Exercise objective = Copy, word for word, each line of the data below from the first through the line containing "DD-r2SCANH+SOC gives MgZn2AsClI2", and stop there.
═════ Materials provided
Computed values

MACE-MPA-0 (machine-learned potential) predicts that MgCdZn5O7 (space group R3m) has an isotropic shear modulus μ (Hill approximation) of 36.64 GPa, a Young's modulus (Voigt–Reuss–Hill average) of 99.56 GPa, an elastic modulus C11 of 179.0 GPa, an elastic modulus C12 of 87.32 GPa, an elastic modulus C13 of 79.39 GPa and an elastic modulus C33 of 208.6 GPa.
DD-r2SCANH+SOC gives MgZn2AsClI2 (space group Pm) a computed lowest direct band-gap energy E_dir of 3.363 eV.
DFT (PBEsol) gives Ta2Ni (space group Fmmm) a V/N of 15.1 Å^3/atom. In experiments on Ta2Ni (I4/mcm), the volume is 15.69 Å³/atom (diffraction).
DFT (PBEsol) gives BeHgCdS3 (space group Imm2) (remark: without LO-TO splitting) a highest optical phonon frequency at Γ of 514 cm⁻¹.
SevenNet-l3i5 (machine-learned potential) predicts that ordered Mg0.75Hg0.25O (space group P4/mmm) (remark: without LO-TO splitting) has a highest optical phonon frequency at Γ of 545 cm⁻¹.
HSEsol gives BaMnP (space group P4/nmm) (remark: doubtful: it relaxed to a cell whose proportions differ from the given one's by over 8%) a net spin moment of 1.34 μB per atom.
B3LYP predicts that SrB2O4 (space group Cccm) has a computed lowest direct band-gap energy E_dir of 6.882 eV, an isotropic shear modulus μ (Hill approximation) of 55.40 GPa, a Young's modulus (Voigt–Reuss–Hill average) of 139.6 GPa, a Poisson's ratio (Hill) of 0.260, a longitudinal sound speed in the polycrystalline material of 6.777 km s⁻¹ and a vt (polycrystal) of 3.859 km s⁻¹.
MS0 gives Zr2WNi (space group P4/mmm) a near-Fermi-level density of states (DOS, window half-width ≈ 0.2 eV) of 0.833 states/eV per atom and an average Fermi velocity of 3.773 10⁵ m/s.
rev-vdW-DF2 gives As2S2Se (space group R3m) (remark: without LO-TO splitting) a highest optical phonon frequency at Γ of 303 cm⁻¹.
HISS gives CaCoOS (space group Cmc2_1) (applied [010]–[100] shear of +3%) a net spin moment of 0.00 μB per atom.
MN12-SX predicts that CaBe2PAs (space group I4mm) (fixed SrBe2PAs cell) has a computed lowest direct band-gap energy E_dir of 1.505 eV.
PET-MAD-S 1.6 (machine-learned potential) gives Na2HPS4 (space group P1) a compression modulus of 15 GPa.
SOGGA predicts that LiAlO2 (space group R-3m) has a V/N of 9.7 Å^3/atom. Experimentally, LiAlO2 (P41212) has a volume of 10.52 Å³/atom (diffraction).
r2SCAN meta-GGA gives α-quartz GeO2 (space group P3_121) a lowest ω_opt(Γ) (< 0 if imaginary) of 121.1 cm⁻¹, an average high-frequency dielectric constant of 2.949, a long-wavelength refractive index n∞ averaged over polarisation directions of 1.717 and a birefringence (ne − no) of 0.028. As measured, it has a refractive index of 1.735 (quartz) and a size of the birefringence of 0.04 (hexagonal). As measured, GeO2 (P42/mnm) has an electronic permittivity of 4.1 (in the basal plane).
r2SCAN meta-GGA gives LaSbO4 (space group I4_1/a) a lowest ω_opt(Γ) (< 0 if imaginary) of 85.08 cm⁻¹, an average high-frequency dielectric constant of 4.036, a long-wavelength refractive index n∞ averaged over polarisation directions of 2.009 and a birefringence (ne − no) of -0.022.
DD-r2SCANH gives Cu2SnCl6 (space group R3) a computed lowest direct band-gap energy E_dir of 2.805 eV.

| crystal | case | theory | remark | result |
|---|---|---|---|---|
| amorphous InGaZnO$_4$ quenched at 270 K/ps | Zn atom (bonded to 4 O at 1.90 to 2.00 Å), defect-free, quenched sample 1 | HSE06 on r²SCAN geometries | such values missed their lab check; a learned potential made the glass | quadrupole coupling C_Q of ⁶⁷Zn -22.5 MHz |
| dissociation of adsorbed SiBrCl$_3$ into SiCl$_3$* and Br* on Si-terminated C54 TiSi$_2$(111) | - | RPBE//rev-vdW-DF2 | not checked against measurements | reaction energy (each species adsorbed separately) -0.43 eV |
══════════
Response area =
Computed values

MACE-MPA-0 (machine-learned potential) predicts that MgCdZn5O7 (space group R3m) has an isotropic shear modulus μ (Hill approximation) of 36.64 GPa, a Young's modulus (Voigt–Reuss–Hill average) of 99.56 GPa, an elastic modulus C11 of 179.0 GPa, an elastic modulus C12 of 87.32 GPa, an elastic modulus C13 of 79.39 GPa and an elastic modulus C33 of 208.6 GPa.
DD-r2SCANH+SOC gives MgZn2AsClI2 (space group Pm) a computed lowest direct band-gap energy E_dir of 3.363 eV.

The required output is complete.